The problem is that for some binaries this approach works fine while for others the destructor of the static object is simply not invoked.
#include <iostream>
namespace {
struct Stat {
Stat() { std::cerr << "Ctor" << std::endl; }
~Stat() { std::cerr << "Dtor" << std::endl; }
};
}
Stat s;
Compilation:
$ g++ -shared -fpic -o ~/preload.so preload.cc
Usage:
$ LD_PRELOAD=~/preload.so /bin/true
Ctor
Dtor
$ LD_PRELOAD=~/preload.so /bin/sleep 1
Ctor
In the first case with true
everything works as expected but in the second case (and most/all others) the destructor is never called. I excluded problems with the standard streams beeing destructed "too early" by replacing the string output with sleep
… works for true
, fails for sleep
. (Edit: Ignore that last part. I messed up with the compilation and ran the version without sleep
yet again. sleep
actually works, so @dms is right. It does not explain the doubly printed "Ctor" in gdb, but I don't care too much about that artifact.)
Weirder still. When I try to run the examples in gdb (with set env LD_PRELOAD ...

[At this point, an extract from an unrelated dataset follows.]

Computed values

GaSnSr₂Si in Pm, monoclinic was studied in r2SCAN, where its softest optical mode frequency at q = 0 (negative if unstable) equals 79.95 cm⁻¹. Within PBEsol, half-Heusler RhScTe (+0.75% biaxial strain in the (001) plane) is found to have a softest optical mode frequency at q = 0 (negative if unstable) of 174.1 cm⁻¹. Mg4BiSbN6 in Cm was studied in r2SCAN, where its softest optical mode frequency at q = 0 (negative if unstable) equals 115.8 cm⁻¹, its one-third of the trace of the high-frequency dielectric tensor equals 5.764 and its static refractive index n(0) averaged over directions equals 2.401. Within PBEsol, ScZn2SbO6 in R3 is found to have a softest optical mode frequency at q = 0 (negative if unstable) of 99.55 cm⁻¹, a one-third of the trace of the high-frequency dielectric tensor of 4.706, a static refractive index n(0) averaged over directions of 2.169 and a birefringence (ne − no) of -0.035. Within HSE06, RuGe in P6/mmm, hexagonal (on the lattice of FeGe) is found to have a softest optical mode frequency at q = 0 (negative if unstable) of -111.3 cm⁻¹. PtAg3 in Pm-3m (+1% uniaxial strain along [111]) was studied in PET-OMAD-S (machine-learned potential), where its softest optical mode frequency at q = 0 (negative if unstable) equals 111.9 cm⁻¹. AlGa₂NAs₂ in I-4m2, tetragonal was studied in PET-OMat-S (machine-learned potential), where its softest optical mode frequency at q = 0 (negative if unstable) equals 76.52 cm⁻¹. YCu2P2 in P-3m1 was studied in PET-MAD-S 1.6 (machine-learned potential), where its softest optical mode frequency at q = 0 (negative if unstable) equals 105.1 cm⁻¹.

), "Ctor" is printed twice. If I set a breakpoint at Stat
it triggers only after the first time "Ctor" is output. A breakpoint on ~Stat
does trigger but still no output.
There's a similar question about static object dtors in DLLs. The answers there are either Windows specific or imply that static dtors are never called for dynamically loaded libraries which obviously is not true in my case.